There’s a nugget in David Plotz’s goodbye letter from Slate that tells you all you need to know about the Internet and how people use it

Yesterday over at Slate, six-year editor David Plotz said goodbye. He’s being replaced by Julia Turner, who for all intents and purposes has a similar mindset. You can view Slate in a lot of different contextual ways, but it’s near and dear to my heart in some of those ways because I have a long-running e-mail thread with a group of guys I went to college with, and one (interestingly, probably the most fiscally stable) repeatedly sends links almost only from Slate. This is derided by others periodically as “liberal” or “slanted” or “not real journalism.” (My friends have dynamic opinions on things. Who would want this any other way?) So, whatever you think of them, that’s your own thing — but they do thought-provoking stuff now and again. Right now on their homepage, for example, there’s an article about whether Siberia is a safe place to store a sample of smallpox.

So go back to Plotz’s goodbye letter and note this one thing:

It’s an excellent time for Slate to have a new leader. We’ve grown massively in the past few years: We’re coming off the most successful year in Slate history, with record traffic and financial success, and a spectacular redesign. Our staff is the best it has ever been. In recent months, we’ve published everything from the Adele Dazeem Name Generator—the most widely read piece in Slate history—to Josh Levin’s unputdownable 18,000-word story about Ronald Reagan’s “Welfare Queen.” We launched our membership program Slate Plus. Mike Pesca started his sublime podcast The Gist. And Dear Prudence offered useful advice to a woman who wanted to pay her college tuition by working as a prostitute.
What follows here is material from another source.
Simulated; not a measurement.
{"material": "OsO2", "space_group": "P4_2/mnm (136)", "method": "Plane-wave PAW DFT in our DFT code, on a perfect, fully ordered crystal, which may really be disordered, or stable only at another pressure or temperature. The main method, r²SCAN, relaxed it at 0 K within its space group, and searched its primitive cell for a lower electronic or magnetic state. Its Fermi surface is in r²SCAN, PBEsol, LAK (the meta-GGA of Lebeda, Aschebrock and Kümmel), HSE06 and r²SCAN with spin–orbit coupling, all from that structure and any moments, with no further search. Spin–orbit coupling is left out unless it's named. The interpolated bands were cut into sheets at a row of energies, for a thermal mean at 295 K, and Chambers's formula was summed over the electrons' semiclassical orbits on them, without magnetic breakdown. Except in any section on phonons, the scattering isn't calculated. Every state is assumed to have either the same mean free path λ or the same relaxation time, whose size then cancels from the weak-field Hall coefficient.", "definitions": "The Hall tensor R is that of E = (R B) × J, and is negative for electrons. Its mean is a third of its trace. The Hall density is 1/|eR|, from that mean, and counts the carriers only for a single round pocket. ρλ is the resistivity times an equal path, and its mean is that of the mean conductivity. The Hall mobility is the size of the mean R over the mean resistivity, so in an anisotropic metal it mixes directions. It's left out where the anisotropy is extreme, or puts it above the mobility for every choice of axes. The ballistic conductance is per area of the named plane. x lies along a, y in the plane of a and b, and z at right angles to both.", "tests": "Our tests, as shares of a Hall tensor's largest component (or of 0.5e-10 m³/C, if that is more), for assumed scattering: in the main method, finer meshes and sheets moved 4,153 metals' tensors at 0 K by a median 0.2%, nine in ten by 1% or less, and the worst by 56%. Coarser sheets, which stand in where the usual ones fail, moved about 60 mostly small cells' at 295 K by a median of under 1% (the larger ones' by under 2%), and by up to 13%, but for 145% in the most anisotropic. In PBEsol, VASP with BoltzTraP2 repeated 128 cells of up to 8 atoms within a median 3% for equal paths and 5% for equal times, though a tenth were over about 20% off, and the worst 74%. The finer settings moved the mean transverse magnetoresistance at 100 T nm by a median 0.3% of itself and up to 10%, and the coarser ones by up to 7%, where it's over 0.001%. HSE06's k-mesh is twice as coarse as the others', and neither it nor the phonons' meshes were tested.", "lab_check": "Our Hall coefficients missed their lab check, which was fixed beforehand for equal paths. In 15 nonmagnetic compounds at room temperature, two of them silicides and none an aluminide, the main method's differed from the measured ones by a median 61%, with one sign wrong, and 5 of 14 elements' signs were wrong too. For equal times the compounds' differed by 56%, with no sign wrong. With the phonons' own scattering they differed by 39%, with no sign wrong, in the 14 that gave a value. Most of the measurements are of films or were read off figures, and three doubtful ones were left out. Other studies of three of our worst misses, which we looked for only afterwards, differ from those used by up to tenfold and lie nearer to ours, so these figures may overstate our errors up to twofold.", "series": ["Crystals in P4_2/mnm with 4 O and 2 X in the primitive cell: Hall coefficients"], "doubts": ["Some of these results are doubtful; see the notes after them."], "with_the_phonons'_scattering": "Its phonons weren't calculated, so its stability is unchecked too.", "Hall_coefficient_at_295_K_for_assumed_scattering_1e-10_m3_C": {"r²SCAN": {"equal_mean_free_paths": {"field along a": 4.74, "field along c": 2.99, "mean": 4.16}, "equal_relaxation_times": {"field along a": 2.58, "field along c": -1.41, "mean": 1.25}}, "PBEsol": {"equal_mean_free_paths": {"field along a": 3.01, "field along c": 2.42, "mean": 2.81}, "equal_relaxation_times": {"field along a": 0.576, "field along c": -1.16, "mean": -0.004}}, "LAK": {"equal_mean_free_paths": {"field along a": 5.64, "field along c": 2.47, "mean": 4.58}, "equal_relaxation_times": {"field along a": 3.19, "field along c": -1.92, "mean": 1.49}}, "HSE06": {"equal_mean_free_paths": {"field along a": 8.21, "field along c": -1.41, "mean": 5.0}, "equal_relaxation_times": {"field along a": 4.68, "field along c": -2.62, "mean": 2.25}}, "r²SCAN with spin–orbit coupling": {"equal_mean_free_paths": {"field along a": 3.48, "field along c": 1.01, "mean": 2.66}, "equal_relaxation_times": {"field along a": -0.011, "field along c": -3.28, "mean": -1.1}}}, "its_mean_for_equal_paths": {"sign": "All 5 methods with a value have it positive, though they share that assumption.", "range_across_methods_1e-10_m3_C": 2.34, "as_percent_of_their_mean_size": 61.0, "equal_times_give_the_opposite_sign_in": ["r²SCAN with spin–orbit coupling"]}, "from_that_mean": {"r²SCAN": {"sign": "as of holes", "Hall_density_1e22_per_cm3": 1.5, "Hall_density_per_atom": 0.159, "Hall_mobility_for_each_nm_of_path_cm2_V_s": 2.49}, "PBEsol": {"sign": "as of holes", "Hall_density_1e22_per_cm3": 2.22, "Hall_density_per_atom": 0.235, "Hall_mobility_for_each_nm_of_path_cm2_V_s": 1.85}, "LAK": {"sign": "as of holes", "Hall_density_1e22_per_cm3": 1.36, "Hall_density_per_atom": 0.145, "Hall_mobility_for_each_nm_of_path_cm2_V_s": 2.58}, "HSE06": {"sign": "as of holes", "Hall_density_1e22_per_cm3": 1.25, "Hall_density_per_atom": 0.133, "Hall_mobility_for_each_nm_of_path_cm2_V_s": 2.46}}, "by_band_in_r²SCAN_for_equal_paths": {"about": "The bands near the Fermi level, upwards in energy, but for those with next to no part. Two that a screw axis sticks together on a face of the zone count as one.", "bands": [{"percent_of_the_conductivity": 65.9, "part_of_the_mean_Hall_coefficient_1e-10_m3_C": 6.54}, {"percent_of_the_conductivity": 34.1, "part_of_the_mean_Hall_coefficient_1e-10_m3_C": -2.38}]}, "magnetoresistance": {"about": "The rise of the resistivity in a field, in % and to no finer than 0.001, for equal paths. It depends only on the field times the path. A mean is over fields and currents along x, y and z. These values have no lab check.", "transverse_mean": {"r²SCAN": {"100 T nm": 1.2, "1000 T nm": 32.0}, "PBEsol": {"100 T nm": 1.4, "1000 T nm": 34.0}, "LAK": {"100 T nm": 1.2, "1000 T nm": 31.0}, "HSE06": {"100 T nm": 1.0, "1000 T nm": 26.0}, "r²SCAN with spin–orbit coupling": {"100 T nm": 0.66, "1000 T nm": 25.0}}, "longitudinal_mean": {"r²SCAN": {"100 T nm": 1.0, "1000 T nm": 16.0}, "PBEsol": {"100 T nm": 1.1, "1000 T nm": 18.0}, "LAK": {"100 T nm": 1.0, "1000 T nm": 15.0}, "HSE06": {"100 T nm": 0.93, "1000 T nm": 15.0}, "r²SCAN with spin–orbit coupling": {"100 T nm": 0.33, "1000 T nm": 8.5}}, "in_r²SCAN_at_100_T_nm": {"field along x": {"current along x": 1.3, "current along y": 1.3, "current along z": 1.5}, "field along y": {"current along x": 1.3, "current along y": 1.3, "current along z": 1.5}, "field along z": {"current along x": 0.95, "current along y": 0.95, "current along z": 0.47}}}, "Fermi_surface": {"r²SCAN": {"rho_lambda_1e-16_ohm_m2": {"along a": 15.6, "along c": 19.3, "mean": 16.7}, "mean_speed_1e5_m_s": 4.05, "ballistic_conductance_1e15_S_m2": {"(001)": 0.406, "(100)": 0.458, "(110)": 0.476, "(101)": 0.433, "(111)": 0.438}}, "PBEsol": {"rho_lambda_1e-16_ohm_m2": {"along a": 14.8, "along c": 16.1, "mean": 15.2}, "mean_speed_1e5_m_s": 3.69, "ballistic_conductance_1e15_S_m2": {"(001)": 0.477, "(100)": 0.492, "(110)": 0.513, "(101)": 0.487, "(111)": 0.483}}, "LAK": {"rho_lambda_1e-16_ohm_m2": {"along a": 16.4, "along c": 21.4, "mean": 17.8}, "mean_speed_1e5_m_s": 4.22, "ballistic_conductance_1e15_S_m2": {"(001)": 0.366, "(100)": 0.436, "(110)": 0.446, "(101)": 0.404, "(111)": 0.412}}, "HSE06": {"rho_lambda_1e-16_ohm_m2": {"along a": 18.5, "along c": 25.3, "mean": 20.3}, "mean_speed_1e5_m_s": 6.08, "ballistic_conductance_1e15_S_m2": {"(001)": 0.303, "(100)": 0.392, "(110)": 0.386, "(101)": 0.356, "(111)": 0.36}}, "r²SCAN with spin–orbit coupling": {"rho_lambda_1e-16_ohm_m2": {"along a": 22.3, "along c": 22.4, "mean": 22.3}, "mean_speed_1e5_m_s": 3.62, "ballistic_conductance_1e15_S_m2": {"(001)": 0.335, "(100)": 0.326, "(110)": 0.344, "(101)": 0.336, "(111)": 0.337}}}, "at_0_K": {"Hall_coefficient_1e-10_m3_C": {"r²SCAN": {"equal_mean_free_paths": {"field along a": 6.48, "field along c": 3.25, "mean": 5.4}, "equal_relaxation_times": {"field along a": 4.31, "field along c": -1.25, "mean": 2.46}}}, "largest_change_of_a_component_with_finer_meshes_and_sheets_in_r²SCAN": {"equal_mean_free_paths": {"1e-10_m3_C": 0.009, "percent_of_the_largest_component": 0.1}, "equal_relaxation_times": {"1e-10_m3_C": 0.005, "percent_of_the_largest_component": 0.1}}}, "second_code": {"method": "VASP 6.6.1's PBEsol bands on the same structure, interpolated by BoltzTraP2 and summed at 295 K by our own code. That interpolation converges slowly where bands cross, so its values on a coarser mesh are given too.", "Hall_coefficient_1e-10_m3_C_from_6699_distinct_k_points": {"equal_mean_free_paths": {"field along a": 3.07, "field along c": 2.39, "mean": 2.85}, "equal_relaxation_times": {"field along a": 0.654, "field along c": -1.14, "mean": 0.057}}, "Hall_coefficient_1e-10_m3_C_from_2992_distinct_k_points": {"equal_mean_free_paths": {"field along a": 3.15, "field along c": 2.24, "mean": 2.85}, "equal_relaxation_times": {"field along a": 0.984, "field along c": -1.31, "mean": 0.217}}, "largest_difference_from_dft's_PBEsol_as_percent_of_its_largest_component": {"equal_mean_free_paths": 2.1, "equal_relaxation_times": 6.8}}, "copper_calculated_likewise": {"Hall_coefficient_at_295_K_1e-10_m3_C": {"with_the_phonons'_scattering": {"r²SCAN": -0.399, "PBEsol": -0.389, "RPBE": -0.477}, "equal_mean_free_paths": {"r²SCAN": -0.357, "PBEsol": -0.358, "LAK": -0.35, "HSE06": -0.375}, "equal_relaxation_times": {"r²SCAN": -0.452, "PBEsol": -0.453, "LAK": -0.444, "HSE06": -0.472}}, "transverse_magnetoresistance_at_100_T_nm_percent": {"r²SCAN": 0.027, "PBEsol": 0.027, "LAK": 0.027, "HSE06": 0.028}}, "structure_in_r²SCAN": {"conventional_cell": {"lengths_A": [4.467, 4.467, 3.1922], "angles_deg": [90.0, 90.0, 90.0]}, "primitive_vectors_A": [[4.467, 0.0, 0.0], [0.0, 4.467, 0.0], [0.0, 0.0, 3.1922]], "fractional_sites": [["Os", 0.0, 0.0, 0.0], ["Os", 0.5, 0.5, 0.5], ["O", 0.308, 0.308, 0.0], ["O", 0.692, 0.692, 0.0], ["O", 0.192, 0.808, 0.5], ["O", 0.808, 0.192, 0.5]]}, "notes_on_the_results": {"doubts": ["In HSE06 the program warned of a possible lower state, with a gap or unpaired spins, though true metals can get that warning too. None was searched for.", "For a field along at least one axis, the Hall coefficient's sign depends on the scattering."]}, "run_times": ["r²SCAN relaxation of the crystal, with a search for lower electronic states, in our DFT code (6 atoms): 85 s on 32 vCPUs (Intel Xeon).", "r²SCAN Fermi sheets at 295 K, with their orbits in a magnetic field, in our DFT code (6 atoms): 123 s on 16 vCPUs (Intel Xeon).", "r²SCAN Fermi sheets at 0 K, with their orbits in a magnetic field, in our DFT code, 2 runs (6 atoms): 21 to 24 s each on 16 vCPUs (AMD EPYC, Intel Xeon).", "PBEsol Fermi sheets at 295 K, with their orbits in a magnetic field, in our DFT code (6 atoms): 46 s on 16 vCPUs (Intel Xeon).", "LAK Fermi sheets at 295 K, with their orbits in a magnetic field, in our DFT code (6 atoms): 47 s on 16 vCPUs (AMD EPYC).", "HSE06 Fermi sheets at 295 K, with their orbits in a magnetic field, in our DFT code (6 atoms): 92 s on 16 vCPUs (AMD EPYC).", "r²SCAN with spin–orbit coupling Fermi sheets at 295 K, with their orbits in a magnetic field, in our DFT code (6 atoms): 46 s on 16 vCPUs (AMD EPYC)."]}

Did you catch that? The most widely read piece in the history of a digital magazine also doing stories on welfare queens and prostitution-ravaged college students is a “name generator” based off of this:

Put simply, the media game has changed. If you’re chasing clicks, which is one strategy you can obviously pursue, you do that in a different way than you chase the highly-intellectual reader (and there’s still an argument that you don’t chase that reader at all online). There are different models emerging around the future of journalism, but it is interesting to note this. Slate has 25 million unique visitors a year, give or take, and in between their multitude of podcasts and random, interesting things about baby names and the Supreme Court … what’s resonating most is a name generator off a 32-second moment in pop culture. Kinda sums up the Internet and consumption habits in one little anecdote, no?

I embedded Carlos Danger at the top, by the way, because they also did one of those name generators.